Here we go again — at the first sign of recovery from the worst recession since the Great Depression, government officials are gearing up to line their pockets with taxpayer money.

The Burbank City Council took the lead last week by granting 100 department heads, managers and other non-union employees raises of up to 5%.

They even voted to give themselves 5% raises, but Councilman Gary Bric had a change of heart just before midnight near the end of a six-hour meeting, saying that "there are a lot of other people that are more deserving of that than we are."

It wasn't clear whether he meant city workers or the populace in general.

The justification for the pay raises put forth by interim City Manager Ken Pulskamp was that staff surveyed other cities in the region and determined that executive salaries in Burbank were 11% below the market average.

Ignoring individual merit and differences in actual responsibilities, training and experience of employees, the argument presented to the council was carefully sculpted to justify the raises because it's in the "public's interest" to have "motivated" managers and to keep the city "competitive."

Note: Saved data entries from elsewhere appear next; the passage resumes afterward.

O15 -0.00068 -0.00059 -0.00002
O16 0.00282 0.00104 0.00533
O17 -0.00296 -0.00020 -0.00522
O18 -0.00064 0.00107 0.00131
O19 -0.01124 0.00780 0.00095
O20 -0.04539 -0.00145 -0.00393
O21 -0.00223 -0.00086 0.00062
O22 -0.00370 0.00000 0.00111
O23 0.00029 0.00038 -0.00043
O24 -0.00132 0.00048 -0.00119
O25 0.00635 -0.00386 0.00031
O26 -0.00771 0.00456 -0.00028
O27 -0.00089 0.00067 -0.00021
O28 -0.02356 -0.03273 -0.00428
O29 -0.00215 0.00178 0.00027
O30 -0.00284 0.00031 0.00200
O31 -0.00007 -0.00049 -0.00012
O32 -0.00011 0.00047 0.00004
O33 0.00125 -0.00072 -0.00087
O34 0.00376 0.00404 0.00326
O35 -0.00303 -0.00349 -0.00370
O36 -0.00049 -0.00112 -0.00212
Xe1 0.00007 -0.00008 0.00032
Xe2 0.00034 -0.00004 -0.00171
Xe3 -0.00022 0.00074 0.00028
Xe4 0.00042 0.00041 0.00057
Pb1 -0.01611 0.00216 -0.00392
Pb2 -0.00531 0.00136 -0.00065
Pb3 -0.08773 0.01359 0.02582
Pb4 -0.00201 0.00271 0.00289
Pb5 0.00164 -0.00109 0.00210
Pb6 0.00050 -0.00079 -0.00082
Pb7 -0.00041 -0.00118 0.00111
Pb8 0.00664 0.00073 0.00055
Pb9 -0.03345 -0.00377 0.01673
Pb10 0.00203 -0.00508 -0.00705
Pb11 -0.00150 0.00044 0.00067
Pb12 0.01476 0.00269 -0.00296

O2 moved by -0.00016 0.01500 0.00016; energy -186719.446036
Li1 -0.00057 0.00137 -0.00048
Li2 -0.00014 0.00010 0.00052
Li3 0.00217 0.02091 0.00842
Li4 -0.00006 0.00016 -0.00017
Li5 -0.00159 -0.00246 0.00128
Li6 0.00027 0.00120 0.00036
Li7 -0.00011 -0.00345 0.00433
Li8 -0.00024 -0.00072 -0.00032
O1 0.00522 0.01391 -0.00301
O2 0.00016 -0.11924 0.01421
O3 -0.00072 0.00193 0.00553
O4 0.00025 -0.00301 -0.00010
O5 -0.00058 0.00158 -0.00044
O6 0.00046 -0.00072 0.00064
O7 -0.00103 0.00106 -0.00099
O8 0.00075 -0.00121 0.00197
O9 -0.00339 0.00572 0.00130
O10 -0.01664 0.02406 0.00390
O11 0.00060 0.00595 -0.00036
O12 0.00124 0.00341 -0.00434
O13 -0.00050 0.00158 0.00000
O14 0.00041 -0.00101 0.00024
O15 -0.00051 -0.00021 0.00078
O16 -0.00229 -0.00179 -0.00162
O17 0.00304 0.00199 0.00106
O18 -0.00135 0.00079 -0.00222
O19 -0.00801 0.00795 0.00380
O20 -0.00340 -0.00822 0.00221
O21 -0.00050 -0.00049 0.00234
O22 -0.00075 -0.00162 0.00104
O23 0.00088 0.00053 -0.00072
O24 -0.00096 -0.00009 0.00006
O25 0.00002 0.00010 -0.00016
O26 -0.00076 0.00074 -0.00016
O27 0.00412 -0.00496 -0.00111
O28 0.02424 0.01457 0.00151
O29 -0.00047 0.00371 0.00079
O30 -0.00199 0.00037 -0.00016
O31 0.00010 0.00144 0.00122
O32 -0.00073 0.00024 0.00088
O33 0.00107 -0.00030 -0.00007
O34 -0.00293 -0.00170 -0.00151
O35 0.00216 0.00211 0.00107
O36 0.00045 -0.00024 0.00167
Xe1 0.00005 -0.00011 0.00031
Xe2 0.00035 -0.00003 -0.00174
Xe3 -0.00019 0.00073 0.00018
Xe4 0.00042 0.00034 0.00002
Pb1 -0.00694 0.02373 -0.01244
Pb2 -0.00260 0.00266 -0.00430
Pb3 -0.00871 0.01265 -0.00006
Pb4 -0.00253 -0.00697 -0.00678
Pb5 0.00158 -0.00384 0.00322
Pb6 0.00054 -0.00106 -0.00182
Pb7 -0.00045 -0.00116 -0.00052
Pb8 0.00372 0.00168 -0.00193
Pb9 0.00920 0.01916 -0.00916
Pb10 0.00295 -0.00726 -0.00722
Pb11 -0.00153 -0.00126 -0.00032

In fairness, it has been several years since these workers got raises and they started having to pay a fraction of their pension costs two years ago, an amount that doubled last year and doubles again, now, to 4% of their wages.

Yet, there is a lot that ought to be troubling about this.

Let's start by noting it was this "competitive" argument that got local and state government in so much financial trouble during the last 20 years.

The real competition wasn't to retain employees. It was the pressure on politicians from the unions that helped elect them, pressure to keep up with the public employee Joneses — a spiraling competition that escalates employee costs to the point that Burbank spends 80% of its General Fund on payroll and benefit costs.

One city gave cops and firefighters 90% pensions and then, like lemmings, everybody else followed suit. Same with accelerating pensions for civilian workers so they could retire at 55 with three-quarters of their highest salary.

Then there's the competition to keep up with other cities by expanding health and other benefits, as Burbank did last week, including allowing the employees getting these raises to cash out unused sick leave and vacation time up to 250 hours a year, a 10% increase.